Launched last November, the MAVEN spacecraft is now preparing for an orbit-insertion maneuver that will allow the spacecraft to be pulled into an elliptical orbit of Mars with a period of 35 hours.
NASA’s Mars Atmosphere and Volatile Evolution (MAVEN) spacecraft is nearing its scheduled September 21 insertion into Martian orbit after completing a 10-month interplanetary journey of 442 million miles.
Flight Controllers at Lockheed Martin Space Systems in Littleton, Colorado, will be responsible for the health and safety of the spacecraft throughout the process. The spacecraft’s mission timeline will place the spacecraft in orbit at approximately 9:50 p.m. EDT.
“So far, so good with the performance of the spacecraft and payloads on the cruise to Mars,” said David Mitchell, MAVEN project manager at NASA’s Goddard Space Flight Center in Greenbelt, Maryland. “The team, the flight system, and all ground assets are ready for Mars orbit insertion.”

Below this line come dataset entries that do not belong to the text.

{"formula": "NiCu₂Al₃", "sg": "P3̄m1", "xc": "HSE06", "remark": "doubtful: it includes the strain energy of another functional's geometry", "formation energy per atom [eV atom⁻¹]": -0.4}
{"formula": "Cu₂CoSiSe₄", "sg": "I4̄2m", "xc": "PBEsol", "N(E) within ~0.4 eV of EF [states/eV per atom]": 0.434, "largest on-site spin moment [Bohr magnetons]": 1.903}
{"formula": "A15 Nb3Ge", "sg": "Pm-3n", "xc": "HISS+SOC", "theoretical band gap [eV]": 0.0, "expt.": "band gap 0 eV (A15, a metal, no gap)"}
{"formula": "Cu₂ZnIn₂Se₅", "sg": "Cm", "xc": "optPBE-vdW", "cell volume per atom [Å3/atom]": 26}
{"formula": "BaRhO₆I", "sg": "P312", "xc": "PBEsol+DMFT", "theoretical band gap [eV]": 2.3}
{"formula": "Al₃P₂As", "sg": "I4̄m2", "xc": "PET-OMAD-S+D3(BJ) (machine-learned potential)", "elastic modulus C44 [GPa]": 52.87, "Poisson's ratio νH in the Hill approximation": 0.291, "empirical Vickers hardness estimate [GPa]": 6.019, "vL (polycrystal) [km/s]": 6.812, "polycrystalline shear wave velocity [km/s]": 3.699, "elastic Debye temperature θD [K]": 447.5}
{"formula": "Sc₂Se₂Te", "sg": "Immm", "case": "biaxially strained by +1% in the (100) plane", "xc": "TASK", "theoretical Eg (direct) [eV]": 1.938}
{"formula": "CaFe₂Si₂", "sg": "I4/mmm", "xc": "PBEsol", "N(E) within ~0.2 eV of EF [states/eV per atom]": 0.832, "degree of spin polarisation around EF [%]": -43.35, "largest on-site spin moment [Bohr magnetons]": 0.731}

The orbit-insertion maneuver will begin with the brief firing of six small thruster engines to steady the spacecraft. The engines will ignite and burn for 33 minutes to slow the craft, allowing it to be pulled into an elliptical orbit with a period of 35 hours.
Following orbit insertion, MAVEN will begin a six-week commissioning phase that includes maneuvering the spacecraft into its final orbit and testing its instruments and science-mapping commands. Thereafter, MAVEN will begin its one-Earth-year primary mission to take measurements of the composition, structure and escape of gases in Mars’ upper atmosphere and its interaction with the sun and solar wind.
“The MAVEN science mission focuses on answering questions about where did the water that was present on early Mars go, about where did the carbon dioxide go,” said Bruce Jakosky, MAVEN principal investigator from the University of Colorado, Boulder’s Laboratory for Atmospheric and Space Physics. “These are important questions for understanding the history of Mars, its climate, and its potential to support at least microbial life.”
MAVEN launched November 18, 2013, from Cape Canaveral, Florida, carrying three instrument packages. It is the first spacecraft dedicated to exploring the upper atmosphere of Mars. The mission’s combination of detailed measurements at specific points in Mars’ atmosphere and global imaging provides a powerful tool for understanding the properties of the Red Planet’s upper atmosphere.
“MAVEN is another NASA robotic scientific explorer that is paving the way for our journey to Mars,” said Jim Green, director of the Planetary Science Division at NASA Headquarters in Washington. “Together, robotics and humans will pioneer the Red Planet and the solar system to help answer some of humanity’s fundamental questions about life beyond Earth.”
The spacecraft’s principal investigator is based at the Laboratory for Atmospheric and Space Physics at University of Colorado, Boulder. The university provided two science instruments and leads science operations, as well as education and public outreach, for the mission.
NASA Goddard Space Flight Center in Greenbelt, Maryland, manages the project and also provided two science instruments for the mission. Lockheed Martin built the spacecraft and is responsible for mission operations. The Space Sciences Laboratory at the University of California at Berkeley provided four science instruments for MAVEN. NASA’s Jet Propulsion Laboratory in Pasadena, California, provides navigation and Deep Space Network support, and Electra telecommunications relay hardware and operations.